• WHAT TO WORK ON: Scan the entries below and extract each line with the word "VASP" in it.

Collected data entries:
══════

Relaxed crystal structures

Cu3InSb2 (Cmcm), relaxed in r2SCAN+rVV10:
{"group": "Cmcm", "cell": {"a": 12.382, "b": 7.2, "c": 5.021}, "sites": [["Cu", "4a", 0, 0, 0], ["Cu", "8e", 0.3268, 0, 0], ["In", "4c", 0, 0.3378, 0.25], ["Sb", "8g", 0.162, 0.8266, 0.25]]}

Ag2AuInBi2 (Cmcm), relaxed in r2SCAN+rVV10:
{"group": "Cmcm", "cell": {"a": 13.119, "b": 7.96, "c": 5.571}, "sites": [["Au", "4a", 0, 0, 0], ["Ag", "8e", 0.346, 0, 0], ["In", "4c", 0, 0.3115, 0.25], ["Bi", "8g", 0.1695, 0.8257, 0.25]]}

AgAu2InSb2 (Cmcm), relaxed in r2SCAN+rVV10:
{"group": "Cmcm", "cell": {"a": 13.188, "b": 7.52, "c": 5.557}, "sites": [["Ag", "4a", 0, 0, 0], ["Au", "8e", 0.3345, 0, 0], ["In", "4c", 0, 0.3371, 0.25], ["Sb", "8g", 0.1645, 0.8286, 0.25]]}

Cu2AuInBi2 (Cmcm), relaxed in r2SCAN+rVV10:
{"group": "Cmcm", "cell": {"a": 13.137, "b": 7.454, "c": 5.295}, "sites": [["Au", "4a", 0, 0, 0], ["Cu", "8e", 0.3396, 0, 0], ["In", "4c", 0, 0.3497, 0.25], ["Bi", "8g", 0.1771, 0.8205, 0.25]]}

Cu3InBi2 (Cmcm), relaxed in r2SCAN+rVV10:
{"group": "Cmcm", "cell": {"a": 12.71, "b": 7.458, "c": 5.066}, "sites": [["Cu", "4a", 0, 0, 0], ["Cu", "8e", 0.3376, 0, 0], ["In", "4c", 0, 0.3298, 0.25], ["Bi", "8g", 0.165, 0.829, 0.25]]}

Au3InSb2 (Cmcm), relaxed in r2SCAN+rVV10:
{"group": "Cmcm", "cell": {"a": 13.085, "b": 7.571, "c": 5.552}, "sites": [["Au", "4a", 0, 0, 0], ["Au", "8e", 0.3354, 0, 0], ["In", "4c", 0, 0.3326, 0.25], ["Sb", "8g", 0.1642, 0.829, 0.25]]}

Ag3InSb2 (Cmcm), relaxed in r2SCAN+rVV10:
{"group": "Cmcm", "cell": {"a": 12.978, "b": 7.668, "c": 5.562}, "sites": [["Ag", "4a", 0, 0, 0], ["Ag", "8e", 0.3316, 0, 0], ["In", "4c", 0, 0.3309, 0.25], ["Sb", "8g", 0.1628, 0.8238, 0.25]]}

Ag3InBi2 (Cmcm), relaxed in r2SCAN+rVV10:
{"group": "Cmcm", "cell": {"a": 13.246, "b": 7.878, "c": 5.583}, "sites": [["Ag", "4a", 0, 0, 0], ["Ag", "8e", 0.3434, 0, 0], ["In", "4c", 0, 0.3193, 0.25], ["Bi", "8g", 0.1686, 0.8281, 0.25]]}
Relaxed structures: LiZnPS4

Hydrostatic pressure was applied to LiZnPS4. The atoms and the lattice relaxed at each pressure.

LiZnPS4 (I-4), relaxed in PBEsol (VASP):
{"group": "I-4", "cell": {"a": 5.723, "c": 8.891}, "sites": [["Li", "2b", 0, 0, 0.5], ["P", "2d", 0, 0.5, 0.75], ["S", "8g", 0.2132, 0.727, 0.8644], ["Zn", "2a", 0, 0, 0]]}

LiZnPS4 (I-4), at 1.5 GPa, relaxed in PBEsol (VASP):
{"group": "I-4", "cell": {"a": 5.628, "c": 8.805}, "sites": [["Li", "2b", 0, 0, 0.5], ["P", "2d", 0, 0.5, 0.75], ["S", "8g", 0.2199, 0.7299, 0.8628], ["Zn", "2a", 0, 0, 0]]}

LiZnPS4 (I-4), at 3 GPa, relaxed in PBEsol (VASP):
{"group": "I-4", "cell": {"a": 5.549, "c": 8.73}, "sites": [["Li", "2b", 0, 0, 0.5], ["P", "2d", 0, 0.5, 0.75], ["S", "8g", 0.2254, 0.7325, 0.8614], ["Zn", "2a", 0, 0, 0]]}

LiZnPS4 (I-4), at 4.5 GPa, relaxed in PBEsol (VASP):
{"group": "I-4", "cell": {"a": 5.483, "c": 8.655}, "sites": [["Li", "2b", 0, 0, 0.5], ["P", "2d", 0, 0.5, 0.75], ["S", "8g", 0.2302, 0.7348, 0.8601], ["Zn", "2a", 0, 0, 0]]}
Relaxed structures: CdHg2MgTe4

In CdHg2MgTe4, every Cd atom was replaced by Be, Sn or Pb. Each began in the structure of CdHg2MgTe4, and the atoms and the lattice relaxed within its symmetry.

CdHg2MgTe4 (I-4), relaxed in HSE06 (our DFT code):
{"group": "I-4", "cell": {"a": 6.533, "c": 13.096}, "sites": [["Cd", "2b", 0, 0, 0.5], ["Hg", "2a", 0, 0, 0], ["Hg", "2c", 0, 0.5, 0.25], ["Mg", "2d", 0, 0.5, 0.75], ["Te", "8g", 0.2471, 0.2527, 0.6262]]}

CdHg2MgTe4 (I-4), relaxed in LDA (SIESTA):
{"group": "I-4", "cell": {"a": 6.382, "c": 12.744}, "sites": [["Cd", "2b", 0, 0, 0.5], ["Hg", "2a", 0, 0, 0], ["Hg", "2c", 0, 0.5, 0.25], ["Mg", "2d", 0, 0.5, 0.75], ["Te", "8g", 0.2492, 0.2504, 0.6253]]}

BeHg2MgTe4 (I-4), relaxed in PBEsol (our DFT code):
{"group": "I-4", "cell": {"a": 6.236, "c": 12.548}, "sites": [["Be", "2b", 0, 0, 0.5], ["Hg", "2a", 0, 0, 0], ["Hg", "2c", 0, 0.5, 0.25], ["Mg", "2d", 0, 0.5, 0.75], ["Te", "8g", 0.2207, 0.226, 0.615]]}

BeHg2MgTe4 (I-4), relaxed in r2SCAN (our DFT code):
{"group": "I-4", "cell": {"a": 6.299, "c": 12.61}, "sites": [["Be", "2b", 0, 0, 0.5], ["Hg", "2a", 0, 0, 0], ["Hg", "2c", 0, 0.5, 0.25], ["Mg", "2d", 0, 0.5, 0.75], ["Te", "8g", 0.2196, 0.2272, 0.6156]]}

SnHg2MgTe4 (I-4), relaxed in PBEsol (our DFT code):
{"group": "I-4", "cell": {"a": 6.656, "c": 13.259}, "sites": [["Hg", "2a", 0, 0, 0], ["Hg", "2c", 0, 0.5, 0.25], ["Mg", "2d", 0, 0.5, 0.75], ["Sn", "2b", 0, 0, 0.5], ["Te", "8g", 0.2331, 0.763, 0.8672]]}

SnHg2MgTe4 (I-4), relaxed in r2SCAN (our DFT code):
{"group": "I-4", "cell": {"a": 6.709, "c": 13.386}, "sites": [["Hg", "2a", 0, 0, 0], ["Hg", "2c", 0, 0.5, 0.25], ["Mg", "2d", 0, 0.5, 0.75], ["Sn", "2b", 0, 0, 0.5], ["Te", "8g", 0.2317, 0.7616, 0.8668]]}

PbHg2MgTe4 (I-4), relaxed in r2SCAN (our DFT code):
{"group": "I-4", "cell": {"a": 6.735, "c": 13.404}, "sites": [["Hg", "2a", 0, 0, 0], ["Hg", "2c", 0, 0.5, 0.25], ["Mg", "2d", 0, 0.5, 0.75], ["Pb", "2b", 0, 0, 0.5], ["Te", "8g", 0.2284, 0.7648, 0.8652]]}

PbHg2MgTe4 (I-4), relaxed in LDA (SIESTA):
{"group": "I-4", "cell": {"a": 6.603, "c": 12.966}, "sites": [["Hg", "2a", 0, 0, 0], ["Hg", "2c", 0, 0.5, 0.25], ["Mg", "2d", 0, 0.5, 0.75], ["Pb", "2b", 0, 0, 0.5], ["Te", "8g", 0.2292, 0.7689, 0.8652]]}

PbHg2MgTe4 (I-4), held on the lattice of CdHg2MgTe4, relaxed in HSE06 (our DFT code):
{"group": "I-4", "cell": {"a": 6.533, "c": 13.096}, "sites": [["Hg", "2a", 0, 0, 0], ["Hg", "2c", 0, 0.5, 0.25], ["Mg", "2d", 0, 0.5, 0.75], ["Pb", "2b", 0, 0, 0.5], ["Te", "8g", 0.2274, 0.7649, 0.8646]]}

PbHg2MgTe4 (I-4), held on the lattice of CdHg2MgTe4, relaxed in PBEsol (our DFT code):
{"group": "I-4", "cell": {"a": 6.48, "c": 12.999}, "sites": [["Hg", "2a", 0, 0, 0], ["Hg", "2c", 0, 0.5, 0.25], ["Mg", "2d", 0, 0.5, 0.75], ["Pb", "2b", 0, 0, 0.5], ["Te", "8g", 0.2282, 0.7653, 0.8649]]}

PbHg2MgTe4 (I-4), held on the lattice of CdHg2MgTe4, relaxed in r2SCAN (our DFT code):
{"group": "I-4", "cell": {"a": 6.535, "c": 13.109}, "sites": [["Hg", "2a", 0, 0, 0], ["Hg", "2c", 0, 0.5, 0.25], ["Mg", "2d", 0, 0.5, 0.75], ["Pb", "2b", 0, 0, 0.5], ["Te", "8g", 0.2272, 0.7643, 0.8646]]}

Relaxed structures: P63/mmc Ti(10-11) on Pm-3m NbIr3(100)

3 cells of Ti(10-11) on 3 of NbIr3(100), with [2-1-1-3] along [011]; the film is strained by +1.6% and −3.9% in the plane and +1.4% along its normal. The learned potential PET-MAD placed the film on the substrate, for up to three pairs of terminations. DFT then relaxed up to 6 Å on each side of the interface, with the rest of the substrate held and the rest of the film rigid, and the same atoms of each slab alone.

The strained slab of P63/mmc Ti(10-11) alone (Ti36), relaxed in r2SCAN+rVV10:
36
Lattice="3.8878 3.8878 0 -7.7755 3.8878 0 0 0 25.6" pbc="T T F"
Ti 0.182 3.102 7.097
Ti -6.298 4.395 7.095
Ti -1.114 5.692 7.096
Ti -2.228 1.548 7.481
Ti -3.525 4.139 7.478
Ti -4.821 6.729 7.483
Ti -0.153 1.26 9.23
Ti -1.45 3.849 9.231
Ti -2.746 6.441 9.231
Ti -3.84 2.311 9.598
Ti 1.345 3.608 9.6
Ti -5.135 4.902 9.598
Ti -1.857 1.866 11.509
Ti -3.153 4.458 11.51
Ti -4.449 7.049 11.509
Ti 0.924 1.708 11.843
Ti -5.556 3.004 11.843
Ti -0.372 4.3 11.843
Ti -3.553 2.545 13.755
Ti 1.631 3.841 13.755
Ti -4.849 5.137 13.755
Ti -0.767 2.401 14.086
Ti -7.247 3.697 14.086
Ti -2.063 4.993 14.086
Ti 1.244 1.954 15.987
Ti -5.235 3.25 15.987
Ti -0.052 4.546 15.987
Ti -2.452 3.069 16.395
Ti 2.732 4.365 16.395
Ti -3.748 5.661 16.395
Ti -0.386 2.697 18.101
Ti -6.866 3.993 18.101
Ti -1.682 5.289 18.101
Ti 2.386 2.554 18.456
Ti -4.094 3.85 18.456
Ti 1.09 5.146 18.456

The interface (Ir27Nb9Ti36), relaxed in r2SCAN+rVV10:
72
Lattice="3.8878 3.8878 0 -7.7755 3.8878 0 0 0 38.4" pbc="T T F"
Ir -3.885 1.945 7.669
Ir 0.003 1.945 7.669
Ir -5.828 3.885 7.67
Ir -1.94 3.885 7.67
Ir 1.948 3.885 7.67
Ir -3.885 5.832 7.669
Nb 0.002 0.001 9.433
Nb -3.886 3.889 9.433
Nb 0.002 3.889 9.433
Ir -1.944 1.942 9.493
Ir -5.832 5.83 9.493
Ir -1.944 5.83 9.493
Ir 0 1.942 11.471
Ir -5.833 3.887 11.471
Ir -1.945 3.887 11.471
Ir 1.943 3.887 11.471
Ir -3.888 5.83 11.471
Ir 0 5.83 11.471
Nb 0.001 0 13.365
Ir -1.942 1.943 13.403
Ir 1.945 1.946 13.407
Nb -3.892 3.885 13.362
Nb 0.006 3.891 13.361
Ir -1.945 5.834 13.402
Ir -1.941 3.889 15.347
Ir -3.887 1.944 15.354
Ir -0.001 1.935 15.371
Ir -5.806 3.89 15.358
Ir 1.922 3.894 15.359
Ir -3.88 5.846 15.37
Nb -7.771 3.889 17.194
Nb -3.798 3.922 17.198
Nb -0.079 3.855 17.207
Ir 1.95 1.95 17.343
Ir -1.964 1.906 17.361
Ir -1.92 5.875 17.356
Ti -5.515 4.308 19.33
Ti -3.865 1.934 19.355
Ti 1.663 3.467 19.39
Ti -0.459 1.603 19.495
Ti -3.453 6.217 19.529
Ti -1.979 3.911 19.652
Ti -0.125 3.392 21.679
Ti -6.679 4.565 21.69
Ti -1.511 5.896 21.659
Ti -2.425 1.842 21.8
Ti -3.832 4.378 21.849
Ti 2.637 3.041 21.916
Ti -1.885 3.934 23.841
Ti -0.563 1.363 23.851
Ti -3.178 6.524 23.858
Ti -4.251 2.503 24.177
Ti 0.933 3.799 24.177
Ti -5.547 5.095 24.177
Ti -2.248 2.044 26.088
Ti 2.936 3.34 26.088
Ti -3.544 4.636 26.088
Ti 0.538 1.9 26.419
Ti -5.942 3.196 26.419
Ti -0.758 4.492 26.419
Ti -3.93 2.749 28.321
Ti 1.253 4.045 28.321
Ti -5.226 5.341 28.321
Ti -1.147 2.568 28.729
Ti -7.626 3.864 28.729
Ti -2.443 5.16 28.729
Ti 0.919 2.196 30.435
Ti -5.561 3.492 30.435
Ti -0.377 4.788 30.435
Ti -1.493 0.757 30.79
Ti -2.789 3.349 30.79
Ti -4.085 5.941 30.79

Relaxed crystal structures

InWO2 (R-3m), relaxed in r2SCAN:
{"group": "R-3m", "cell": {"a": 2.858, "c": 22.204}, "sites": [["In", "3a", 0, 0, 0], ["W", "3b", 0, 0, 0.5], ["O", "6c", 0, 0, 0.1067]]}

ScNbO2 (P21/m), relaxed in r2SCAN:
{"group": "P2_1/m", "cell": {"a": 5.77, "b": 3.223, "c": 6.141, "beta": 106.78}, "sites": [["Sc", "2e", 0.243, 0.25, 0.4668], ["Nb", "2e", 0.8235, 0.25, 0.0098], ["O", "2e", 0.6082, 0.25, 0.6827], ["O", "2e", 0.8439, 0.25, 0.344]]}

Relaxed structures: TiNiAl2

In TiNiAl2 at 4.5 GPa, every Ni atom was replaced by Co, Ru, Pd or Pt. Each began in the structure of TiNiAl2, and the atoms and the lattice relaxed at 4.5 GPa within its symmetry.

TiCoAl2 (Fm-3m), at 4.5 GPa, spin-polarized, relaxed in PBEsol (GPAW):
{"group": "Fm-3m", "cell": {"a": 5.946}, "sites": [["Al", "8c", 0.25, 0.25, 0.25], ["Co", "4b", 0, 0, 0.5], ["Ti", "4a", 0, 0, 0]]}

TiRuAl2 (Fm-3m), at 4.5 GPa, spin-polarized, relaxed in PBEsol (GPAW):
{"group": "Fm-3m", "cell": {"a": 6.071}, "sites": [["Al", "8c", 0.25, 0.25, 0.25], ["Ru", "4b", 0, 0, 0.5], ["Ti", "4a", 0, 0, 0]]}

TiPdAl2 (Fm-3m), at 4.5 GPa, spin-polarized, relaxed in PBEsol (GPAW):
{"group": "Fm-3m", "cell": {"a": 6.142}, "sites": [["Al", "8c", 0.25, 0.25, 0.25], ["Pd", "4b", 0, 0, 0.5], ["Ti", "4a", 0, 0, 0]]}

TiPtAl2 (Fm-3m), at 4.5 GPa, spin-polarized, relaxed in PBEsol (GPAW):
{"group": "Fm-3m", "cell": {"a": 6.131}, "sites": [["Al", "8c", 0.25, 0.25, 0.25], ["Pt", "4b", 0, 0, 0.5], ["Ti", "4a", 0, 0, 0]]}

══════

• ANSWER SPACE:
LiZnPS4 (I-4), relaxed in PBEsol (VASP):
LiZnPS4 (I-4), at 1.5 GPa, relaxed in PBEsol (VASP):
LiZnPS4 (I-4), at 3 GPa, relaxed in PBEsol (VASP):
LiZnPS4 (I-4), at 4.5 GPa, relaxed in PBEsol (VASP):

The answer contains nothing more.